(Most) “Experts” Agree that Population Loss is Bad
In today’s ProJo story on the RI population loss (mentioned here and here yesterday), the Governor, policy experts and academics agree that a shrinking population isn’t a good thing for the economy. Some quotes from the article:
Lardaro also explained that the RI’s tax structure is “punitive” and it is ”discouraging highly paid, highly skilled workers from moving here, and high-tech companies from expanding here.” Especially when our neighbors are more amenable.
But, despite all of this, YKW (you-know-who) doesn’t see a problem:
Kate Brewster, executive director of the Poverty Institute…disputes that the state is unfriendly to business or that it is losing college-educated professionals.
“From 1997 to 2004, the number of Rhode Islanders reporting incomes over $200,000 rose by 87 percent, a faster rate than in neighboring Connecticut and Massachusetts,” Brewster said. “Detailed IRS data show no evidence of the rich fleeing Rhode Island.”
Brewster also said that because Rhode Island offers tax cuts and deductions to the wealthy, the actual percentage of income tax they pay is closer to 5.7 percent. “So there’s no reason to think that high taxes are driving the wealthy out,” she said.
Brewster blamed high housing costs and the lack of new construction, as well as slowing job creation, for the loss in population.
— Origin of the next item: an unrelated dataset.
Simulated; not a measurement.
{"formula": "MoS2", "space_group": "R3m", "property": "a dopant's or impurity's charge states, levels and formation energy", "of": {"defect": "interstitial N"}, "series": ["Guests between the atoms in MoS2 (R3m)", "N between the atoms in different crystals"], "results": {"r²SCAN+rVV10": {"method": {"name": "r²SCAN+rVV10 supercell at one k-point, searched from several starting structures in PBEsol, corrected for its size, and set against HSE06's band edges, with the energies of the states that are stable or nearly so from a larger supercell of 96 atoms at four k-points", "program": "VASP 6.6.1 for the supercells and the alignment of the band edges, and our DFT code for the host's permittivities, gap in HSE06 and competing phases, with our own scripts for the search, the relaxations and the size correction", "known_error": "As it's run here, against 10 measured levels of interstitials (all in Si or Ge), this method was 0.08 eV off on average, or 7% of the gap (18% at worst), where guessing mid-gap is 27% off. Any that it didn't find in the gap (2) count as at its edge. That passed our mark. The tests of the method as it's run here weren't blind: the calculation, and our rules for which values count, were refined after results on those cases had been seen, though nothing was fitted to them. Formation energies were checked only for 8 interstitial 3d metals in Si, and were 0.43 eV (16%) from measured ones on average, and mostly too low.", "formation_energies":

And none of that is related to the state’s economy? Sorry, taking a page from the class warfare playbook doesn’t work this time around. As the experts point out, the demographic being lost are the young and middle-class (or potential m-c), not the rich. But guess who employs them? And they aren’t going to move here so long as the perception is that RI is business-unfriendly and a tax hell.
By the way–and just an aside–why ask Brewster’s opinion on this in the first place, ProJo? Aren’t there other academics who may offer an alternative view instead of a lobbyist who derives her living from advocating for an expanded, tax-funded, social welfare state? Her reaction to any news that may even remotely result in a cut of social services is predictable. Time to shake up the tree a little and rotate in a couple new sources for reaction.